Gute’s team colored the library with hues that respect Black’s cool, understated interior design. Black’s light maple wood panels, a feature that would be prohibitively expensive today, were cleaned and repainted. The stain on the wood had a greenish pigment typical of the 1960s, Gute said — a tough color to work with, but the builders came up with a match.

A prodigal son who hadn’t set foot in a library for years, Gute started nosing around the place as soon as his firm got the job, beginning with his coloring class.

“I was amazed at how many people are in that library, even during the day,” Gute said. “There are people there to get books, but a lot of people are there that are doing work and don’t have Wi-Fi. Frequently, every computer had a person sitting at it.”

As the design process progressed, Gute found that a building that was designed for “book processing and book lending” was surprisingly adaptable.

Gute’s firm, Delta Township-based Mayotte Group Architects, has worked with Cooley Law School, Auto-Owners Insurance and several Lansing churches, but the library project has special significance for Gute.

A bank of computers is available to patrons on the library’s remodeled second floor.
Ty Forquer/City Pulse

Mayotte merged in the 1980s with Kenneth Black’s firm after both went through a few iterations. That means Mayotte’s lineage goes back to 1913, when Kenneth Black’s father, Lee Black, started his architectural practice in Lansing.

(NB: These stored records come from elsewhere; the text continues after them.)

Estimated by a model fitted to DFT

At the ML-estimated HSE level, a defect pair of a substitutional As impurity at the O site and a substitutional P impurity at the Hf site in monoclinic HfO2 (space group P21/c, monoclinic) (remark: shallow levels aren't counted) shows a transition level above valence band (-2/-4) of 5.38 eV.
At the estimated HSE level, C on Ga's site next to interstitial Li in zinc-blende GaAs (space group F-43m) (remark: shallow levels aren't counted) shows a transition level above valence band (+2/0) of 0.79 eV.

Surrogate-model predictions

Crystal  Case  Theory  Binding energy (positive means attraction) for Sc_{Hf}^- + Si_{Hf}^0 -> (Sc_{Hf}-Si_{Hf})^- [eV]
monoclinic HfO2  Sc_{Hf}-Si_{Hf} associate  surrogate HSE06  0.25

Estimated by a model fitted to DFT

surrogate r2SCAN+rVV10 gives In(101) on a SrMoO4(001) (scheelite type) substrate (remark: this method failed a lab check: a work of adhesion's change between two substrates) a reversible work per unit area to separate the interface into two free surfaces of 0.41 J m-2. surrogate r2SCAN+rVV10 predicts that Au(001) on a LaAlO3(10−10) (rhombohedral perovskite type) substrate (remark: this method failed a lab check: a work of adhesion's change between two substrates) has a reversible work per unit area to separate the interface into two free surfaces of 0.83 J m-2. surrogate r2SCAN+rVV10 gives the cubic CoSi2(110)/tetragonal Ir3Si(001) interface a work per unit area to separate the interface into two free surfaces of 4.99 J m-2. surrogate r2SCAN+rVV10 gives the tetragonal MnAl(001)/hexagonal Zr5Si3(10-10) interface a work per unit area to separate the interface into two free surfaces of 3.83 J m-2.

Machine-learning estimates, not calculations

When R-3m PtTe(0001) on P21/m Nb2Se3(10-1) is calculated with ML-estimated r2SCAN+rVV10, the work of separation is 0.4 J/m^2.
When orthorhombic Sr<sub>2</sub>PdO<sub>3</sub>(001)/rhombohedral RbSmS<sub>2</sub>(0001) is calculated with ML-estimated r2SCAN+rVV10, the work of separation is 0.3 J/m^2.
When AlB2-type YSi<sub>2</sub>(10-10)/α-V<sub>3</sub>S(100) is calculated with ML-estimated r2SCAN+rVV10, the work of separation is 3 J/m^2.
We ran ML-estimated r2SCAN+rVV10 on I4/mmm Pt2Si(100) on Pm-3m ScAl3(100) and found that its work of separation is 3.5 J/m^2.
Estimated by a model fitted to DFT

## baddeleyite-structured ZrO2(111)/Au(001) interface
ML-estimated r2SCAN+rVV10 results
remark: this method failed a lab check: a work of adhesion's change between two substrates
work of separation W_sep: 0.73 J m-2

## cubic ZrN(100)/hexagonal Ho(10-11)
ML-estimated r2SCAN+rVV10 results
work of separation W_sep: 2.22 J m-2

## orthorhombic Cr3C2(001)/tetragonal CdSiAs2(101)
ML-estimated r2SCAN+rVV10 results
remark: this method failed a lab check: work of separation
work of separation W_sep: 2.07 J m-2

## P63/mcm Nb5N6(0001) on Cmc21 Al4CO4(110)
ML-estimated r2SCAN+rVV10 results
remark: this method failed a lab check: work of separation
work of separation W_sep: 2.03 J m-2

## trigonal CaMg2Sb2(10-11)/tetragonal NiF2(101)
ML-estimated r2SCAN+rVV10 results
work of separation W_sep: 0.76 J m-2

## CaCu5-type ThIr5(10-10)/rhombohedral InF3(01-12)
ML-estimated r2SCAN+rVV10 results
remark: this method failed a lab check: work of separation
work of separation W_sep: 2.51 J m-2

## cubic LaTe(100)/tetragonal AgAlS2(110)
ML-estimated r2SCAN+rVV10 results
remark: this method failed a lab check: work of separation
work of separation W_sep: 0.88 J m-2

## bcc Nb(100)/trigonal Ta2C(01-11)
ML-estimated r2SCAN+rVV10 results
work of separation W_sep: 4.09 J m-2

## hexagonal Sc5Si3(10-10)/NiAs-type RhTe(10-10)
ML-estimated r2SCAN+rVV10 results
work of separation W_sep: 2.48 J m-2

## orthorhombic ZrSi(111)/hexagonal PdTe(10-11)
ML-estimated r2SCAN+rVV10 results
work of separation W_sep: 2.06 J m-2

## tetragonal Ba2ZnN2(101)/rhombohedral KLaTe2(0001)
ML-estimated r2SCAN+rVV10 results
work of separation W_sep: 0.74 J m-2

## Pnma LaGaO3(100) on F-43m SiC(110)
ML-estimated r2SCAN+rVV10 results
work of separation W_sep: 3.6 J m-2

## Pnma CaH2(001) on Fddd Ag2SO4(001)
ML-estimated r2SCAN+rVV10 results
work of separation W_sep: 1.41 J m-2

## Mo2C(110)/Ce(111) interface
ML-estimated r2SCAN+rVV10 results
remark: this method has passed no lab check, and failed one on pairs that react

“It’s kind of like I’m working alongside my ancestors,” Gute said.

When the library was dedicated in 1964, a press release bragged that it was within walking distance of “all four major downtown department stores.”

That era has vanished, but with retail activity and housing returning to Lansing’s downtown, the library’s 2017 makeover reaffirms its status as a community hub and makes Black seem like a prophetic figure.

“People who are now moving out of city areas find that their new surroundings are not the Utopia they expected,” Black said in 1947. “We must again capture the elusive quality of humanness and weave it into the physical framework of our cities.”